Activity:
List every different word or passage that stands in double quotation marks in the text on standardized testing. Give each one once, in order of first appearance, leaving out the quotation marks and any closing comma.

━━ Source extract ━━

One might legitimately argue that poor performing educators and schools should be “penalized,” but, remember, standardized test scores are totally invalid for measuring the quality of education in schools! So, if we want to hold educators accountable, fine, but we can’t use standardized test scores to do it.

At the classroom level, teachers are often coerced into “teaching to the test” so that the standardized test scores of their students will rise. Again, this wouldn’t be a problem if there were a solid relationship between the curriculum that most teachers are asked to follow and the tests they are asked to teach to, but this isn’t even possible without a nationally controlled curriculum—an idea that is fraught with its own nasty problems. If such a relationship existed, everyone would win with higher test scores and “teaching to the test” would be a natural, rational policy. Because of the insidious results of the competitive use of standardized tests, however, teachers are often required to devote precious instructional time to material (the test) that doesn’t match what they’re supposed to be teaching (the curriculum). And this has nothing to do with student learning. It is a way of responding to political pressure to increase test scores.

In terms of comparing students to each other via test scores, Eric Jensen, a leader in brain-based education theory, doesn’t pull any punches when he succinctly says, “Comparing one learner to another is one of the most irrelevant and damaging assessment strategies ever devised” (Jensen, 1996, p. 280). Whether one agrees with such an extreme position or not, the bottom line is that standardized tests are consistently misused and misunderstood, and young learners often bare the brunt of this practice.

Unfortunately, as irksome as “high stakes” standardized testing can be for teachers, it can be debilitating for students. There are several reasons for this. First, for the youngest test takers, these tests are a confusing and utterly foreign intrusion into the classroom. Many children in the early elementary grades do not have the fine motor or spatial skills to fill in the bubbles on answer sheets, nor do many of them understand the relationship between the question and possible answers in the test booklet and the corresponding bubbles on an answer sheet, even if it is located in the same booklet on the same page.

━━━
━━ Entries provided ━━

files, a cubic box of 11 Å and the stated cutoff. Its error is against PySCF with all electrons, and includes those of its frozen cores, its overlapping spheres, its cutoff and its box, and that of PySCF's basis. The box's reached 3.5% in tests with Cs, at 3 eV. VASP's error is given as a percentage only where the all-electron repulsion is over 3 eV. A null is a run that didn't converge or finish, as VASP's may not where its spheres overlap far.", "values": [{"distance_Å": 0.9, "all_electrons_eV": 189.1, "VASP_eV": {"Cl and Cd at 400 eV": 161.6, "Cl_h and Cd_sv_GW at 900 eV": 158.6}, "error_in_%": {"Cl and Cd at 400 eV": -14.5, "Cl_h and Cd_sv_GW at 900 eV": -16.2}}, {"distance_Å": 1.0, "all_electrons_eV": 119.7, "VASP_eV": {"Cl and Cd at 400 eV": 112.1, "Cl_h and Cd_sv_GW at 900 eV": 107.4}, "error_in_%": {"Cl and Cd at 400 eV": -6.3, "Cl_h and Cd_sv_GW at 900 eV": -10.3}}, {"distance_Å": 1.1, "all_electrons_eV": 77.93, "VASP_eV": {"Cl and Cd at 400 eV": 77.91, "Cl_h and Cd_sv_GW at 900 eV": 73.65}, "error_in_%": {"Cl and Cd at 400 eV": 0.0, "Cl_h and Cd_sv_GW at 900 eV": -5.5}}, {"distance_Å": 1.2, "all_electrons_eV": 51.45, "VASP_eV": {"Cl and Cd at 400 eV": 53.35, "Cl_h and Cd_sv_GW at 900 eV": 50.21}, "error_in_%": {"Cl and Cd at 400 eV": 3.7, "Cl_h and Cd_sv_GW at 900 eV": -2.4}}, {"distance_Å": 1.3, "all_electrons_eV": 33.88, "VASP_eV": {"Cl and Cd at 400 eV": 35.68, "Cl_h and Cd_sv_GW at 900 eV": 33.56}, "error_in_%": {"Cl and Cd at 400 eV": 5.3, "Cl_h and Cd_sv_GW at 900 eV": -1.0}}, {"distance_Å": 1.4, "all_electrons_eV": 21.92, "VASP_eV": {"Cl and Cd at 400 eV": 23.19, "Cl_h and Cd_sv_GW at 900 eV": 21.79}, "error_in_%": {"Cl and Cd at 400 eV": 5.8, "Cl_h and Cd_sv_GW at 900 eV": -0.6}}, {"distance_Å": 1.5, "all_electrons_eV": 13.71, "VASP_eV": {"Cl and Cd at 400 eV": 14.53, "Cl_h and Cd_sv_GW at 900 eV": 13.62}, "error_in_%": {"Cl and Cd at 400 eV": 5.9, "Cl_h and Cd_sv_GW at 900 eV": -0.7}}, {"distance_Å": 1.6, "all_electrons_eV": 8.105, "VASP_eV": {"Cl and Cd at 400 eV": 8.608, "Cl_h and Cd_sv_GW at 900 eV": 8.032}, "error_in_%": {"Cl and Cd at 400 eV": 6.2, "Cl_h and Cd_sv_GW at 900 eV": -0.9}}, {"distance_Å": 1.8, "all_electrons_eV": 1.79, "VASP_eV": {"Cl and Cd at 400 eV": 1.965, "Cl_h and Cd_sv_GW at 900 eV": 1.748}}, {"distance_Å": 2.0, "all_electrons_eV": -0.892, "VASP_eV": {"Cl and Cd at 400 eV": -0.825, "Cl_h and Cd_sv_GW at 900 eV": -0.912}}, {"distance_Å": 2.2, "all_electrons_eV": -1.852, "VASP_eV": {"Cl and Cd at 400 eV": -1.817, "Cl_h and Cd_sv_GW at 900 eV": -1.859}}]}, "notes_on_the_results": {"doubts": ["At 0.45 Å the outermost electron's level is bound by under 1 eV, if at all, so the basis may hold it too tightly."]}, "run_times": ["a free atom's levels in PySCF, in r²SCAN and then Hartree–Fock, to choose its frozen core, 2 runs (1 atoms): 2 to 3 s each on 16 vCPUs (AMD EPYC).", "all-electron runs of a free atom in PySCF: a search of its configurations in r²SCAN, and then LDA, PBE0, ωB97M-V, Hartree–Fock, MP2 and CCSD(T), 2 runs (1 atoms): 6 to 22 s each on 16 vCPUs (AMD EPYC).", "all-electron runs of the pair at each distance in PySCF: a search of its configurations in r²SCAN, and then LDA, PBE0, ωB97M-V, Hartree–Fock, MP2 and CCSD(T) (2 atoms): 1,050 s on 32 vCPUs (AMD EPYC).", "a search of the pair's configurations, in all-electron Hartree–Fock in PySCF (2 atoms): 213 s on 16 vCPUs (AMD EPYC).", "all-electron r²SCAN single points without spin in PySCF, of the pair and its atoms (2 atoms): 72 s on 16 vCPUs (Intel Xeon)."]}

━━━
━━ Entries provided ━━

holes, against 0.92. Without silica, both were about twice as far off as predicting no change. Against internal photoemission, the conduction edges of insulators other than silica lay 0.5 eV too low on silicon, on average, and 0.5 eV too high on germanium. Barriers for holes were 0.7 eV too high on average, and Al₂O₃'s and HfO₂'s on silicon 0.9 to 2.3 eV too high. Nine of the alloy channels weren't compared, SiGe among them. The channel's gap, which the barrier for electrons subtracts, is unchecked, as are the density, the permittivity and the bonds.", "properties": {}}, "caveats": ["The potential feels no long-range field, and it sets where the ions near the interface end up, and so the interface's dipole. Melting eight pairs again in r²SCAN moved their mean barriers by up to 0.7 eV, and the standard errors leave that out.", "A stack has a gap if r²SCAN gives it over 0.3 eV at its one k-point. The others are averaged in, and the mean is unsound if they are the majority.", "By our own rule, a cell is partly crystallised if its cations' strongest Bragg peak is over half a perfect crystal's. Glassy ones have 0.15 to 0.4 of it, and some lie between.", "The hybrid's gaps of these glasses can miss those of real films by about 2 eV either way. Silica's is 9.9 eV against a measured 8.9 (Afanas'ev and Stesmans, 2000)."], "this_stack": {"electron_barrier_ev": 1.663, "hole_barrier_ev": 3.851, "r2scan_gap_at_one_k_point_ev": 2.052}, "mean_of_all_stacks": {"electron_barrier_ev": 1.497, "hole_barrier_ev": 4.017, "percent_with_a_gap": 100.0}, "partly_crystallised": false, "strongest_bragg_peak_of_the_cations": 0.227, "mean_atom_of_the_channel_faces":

━━━

Result of the task:
- penalized
- teaching to the test
- Comparing one learner to another is one of the most irrelevant and damaging assessment strategies ever devised
- high stakes